> **EXERCISE PROMPT**: Of the lines in the data below, write out exactly those from the one holding "Calculated properties" through the one holding "triclinic Au4HgPd7(1-21) surface", both included.

> **DATA SUPPLIED**:
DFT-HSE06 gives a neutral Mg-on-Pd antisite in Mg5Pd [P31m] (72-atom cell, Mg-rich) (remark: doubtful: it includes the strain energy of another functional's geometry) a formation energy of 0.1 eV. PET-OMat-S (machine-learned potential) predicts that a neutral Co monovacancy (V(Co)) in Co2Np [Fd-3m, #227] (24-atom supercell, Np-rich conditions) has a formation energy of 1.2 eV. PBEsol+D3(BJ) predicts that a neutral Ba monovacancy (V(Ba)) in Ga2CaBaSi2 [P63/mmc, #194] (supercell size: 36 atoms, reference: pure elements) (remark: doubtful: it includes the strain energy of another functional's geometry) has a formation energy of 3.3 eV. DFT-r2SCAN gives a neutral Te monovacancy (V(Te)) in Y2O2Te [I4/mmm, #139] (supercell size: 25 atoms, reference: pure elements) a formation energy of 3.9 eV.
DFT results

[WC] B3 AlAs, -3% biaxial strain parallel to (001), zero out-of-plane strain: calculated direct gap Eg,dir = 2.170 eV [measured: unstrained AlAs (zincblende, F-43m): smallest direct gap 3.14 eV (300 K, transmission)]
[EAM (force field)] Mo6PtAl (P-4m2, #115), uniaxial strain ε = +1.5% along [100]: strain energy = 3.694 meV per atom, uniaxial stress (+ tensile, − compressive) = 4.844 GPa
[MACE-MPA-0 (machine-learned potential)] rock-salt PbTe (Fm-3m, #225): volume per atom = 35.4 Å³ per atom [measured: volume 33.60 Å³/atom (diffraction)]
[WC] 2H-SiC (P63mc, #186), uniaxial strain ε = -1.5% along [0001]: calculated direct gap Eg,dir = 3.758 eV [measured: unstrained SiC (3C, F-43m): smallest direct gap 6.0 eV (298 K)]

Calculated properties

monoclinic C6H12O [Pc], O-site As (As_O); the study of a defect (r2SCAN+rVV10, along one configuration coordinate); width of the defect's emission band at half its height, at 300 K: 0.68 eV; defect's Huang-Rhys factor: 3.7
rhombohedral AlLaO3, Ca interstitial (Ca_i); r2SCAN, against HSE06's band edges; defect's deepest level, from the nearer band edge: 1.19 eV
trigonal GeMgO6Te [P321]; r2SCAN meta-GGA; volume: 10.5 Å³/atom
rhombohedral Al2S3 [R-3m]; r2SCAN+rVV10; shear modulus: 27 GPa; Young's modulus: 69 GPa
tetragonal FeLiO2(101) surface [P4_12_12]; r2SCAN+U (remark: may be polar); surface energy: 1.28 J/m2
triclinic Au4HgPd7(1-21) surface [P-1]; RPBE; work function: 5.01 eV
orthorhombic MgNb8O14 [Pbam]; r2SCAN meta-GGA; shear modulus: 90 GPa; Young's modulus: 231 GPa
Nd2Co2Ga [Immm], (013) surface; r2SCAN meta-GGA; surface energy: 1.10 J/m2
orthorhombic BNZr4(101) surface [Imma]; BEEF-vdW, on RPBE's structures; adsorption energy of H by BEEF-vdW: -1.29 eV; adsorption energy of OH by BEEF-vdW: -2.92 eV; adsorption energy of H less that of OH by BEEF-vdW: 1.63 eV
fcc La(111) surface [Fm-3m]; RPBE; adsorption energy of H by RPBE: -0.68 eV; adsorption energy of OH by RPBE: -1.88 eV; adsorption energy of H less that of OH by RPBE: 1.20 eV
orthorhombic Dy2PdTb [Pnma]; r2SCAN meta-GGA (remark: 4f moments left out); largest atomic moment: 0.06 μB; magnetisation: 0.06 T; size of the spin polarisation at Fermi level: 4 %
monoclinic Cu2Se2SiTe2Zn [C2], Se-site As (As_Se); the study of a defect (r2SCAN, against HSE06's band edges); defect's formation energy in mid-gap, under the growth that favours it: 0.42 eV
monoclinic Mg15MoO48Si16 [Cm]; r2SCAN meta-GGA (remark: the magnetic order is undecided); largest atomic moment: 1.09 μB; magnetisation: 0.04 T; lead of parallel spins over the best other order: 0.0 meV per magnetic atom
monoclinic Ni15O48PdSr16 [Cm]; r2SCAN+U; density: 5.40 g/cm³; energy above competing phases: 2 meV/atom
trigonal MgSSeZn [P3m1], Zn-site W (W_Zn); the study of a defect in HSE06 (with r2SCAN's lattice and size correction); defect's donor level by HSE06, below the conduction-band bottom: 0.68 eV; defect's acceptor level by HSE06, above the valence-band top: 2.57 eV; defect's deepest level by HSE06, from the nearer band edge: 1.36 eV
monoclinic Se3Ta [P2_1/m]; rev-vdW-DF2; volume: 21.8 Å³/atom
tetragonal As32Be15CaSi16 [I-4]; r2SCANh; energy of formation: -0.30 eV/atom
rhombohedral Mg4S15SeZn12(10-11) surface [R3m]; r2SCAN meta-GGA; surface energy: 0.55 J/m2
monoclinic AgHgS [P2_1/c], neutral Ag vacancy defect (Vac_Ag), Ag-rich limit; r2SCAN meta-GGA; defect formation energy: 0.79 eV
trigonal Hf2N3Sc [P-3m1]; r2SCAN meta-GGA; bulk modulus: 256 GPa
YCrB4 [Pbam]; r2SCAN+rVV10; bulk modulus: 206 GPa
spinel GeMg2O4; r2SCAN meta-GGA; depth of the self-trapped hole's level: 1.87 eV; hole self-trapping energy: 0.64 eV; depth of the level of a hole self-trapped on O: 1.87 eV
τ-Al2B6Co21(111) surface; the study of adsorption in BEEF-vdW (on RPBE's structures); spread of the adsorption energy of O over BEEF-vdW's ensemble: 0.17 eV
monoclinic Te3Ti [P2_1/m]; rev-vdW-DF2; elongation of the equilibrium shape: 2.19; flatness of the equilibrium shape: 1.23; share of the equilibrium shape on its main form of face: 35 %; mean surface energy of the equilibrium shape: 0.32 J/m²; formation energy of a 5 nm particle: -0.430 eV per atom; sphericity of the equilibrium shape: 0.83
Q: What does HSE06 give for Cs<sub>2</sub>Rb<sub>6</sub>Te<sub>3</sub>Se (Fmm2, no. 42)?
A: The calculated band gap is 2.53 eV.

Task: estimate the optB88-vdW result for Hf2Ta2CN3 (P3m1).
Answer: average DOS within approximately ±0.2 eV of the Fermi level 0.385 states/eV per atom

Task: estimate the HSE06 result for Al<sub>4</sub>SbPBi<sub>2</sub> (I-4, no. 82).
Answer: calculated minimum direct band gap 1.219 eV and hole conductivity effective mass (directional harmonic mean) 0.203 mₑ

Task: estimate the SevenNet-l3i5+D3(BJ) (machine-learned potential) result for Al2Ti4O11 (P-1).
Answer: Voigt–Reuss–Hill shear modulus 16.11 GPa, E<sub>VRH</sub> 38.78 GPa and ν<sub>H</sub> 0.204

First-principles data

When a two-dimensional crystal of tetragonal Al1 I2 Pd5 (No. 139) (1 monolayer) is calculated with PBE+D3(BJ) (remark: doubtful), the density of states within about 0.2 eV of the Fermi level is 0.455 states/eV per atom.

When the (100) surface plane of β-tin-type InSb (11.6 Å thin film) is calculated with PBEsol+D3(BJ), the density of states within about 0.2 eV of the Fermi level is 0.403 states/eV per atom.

> **OUTPUT**:
Calculated properties

monoclinic C6H12O [Pc], O-site As (As_O); the study of a defect (r2SCAN+rVV10, along one configuration coordinate); width of the defect's emission band at half its height, at 300 K: 0.68 eV; defect's Huang-Rhys factor: 3.7
rhombohedral AlLaO3, Ca interstitial (Ca_i); r2SCAN, against HSE06's band edges; defect's deepest level, from the nearer band edge: 1.19 eV
trigonal GeMgO6Te [P321]; r2SCAN meta-GGA; volume: 10.5 Å³/atom
rhombohedral Al2S3 [R-3m]; r2SCAN+rVV10; shear modulus: 27 GPa; Young's modulus: 69 GPa
tetragonal FeLiO2(101) surface [P4_12_12]; r2SCAN+U (remark: may be polar); surface energy: 1.28 J/m2
triclinic Au4HgPd7(1-21) surface [P-1]; RPBE; work function: 5.01 eV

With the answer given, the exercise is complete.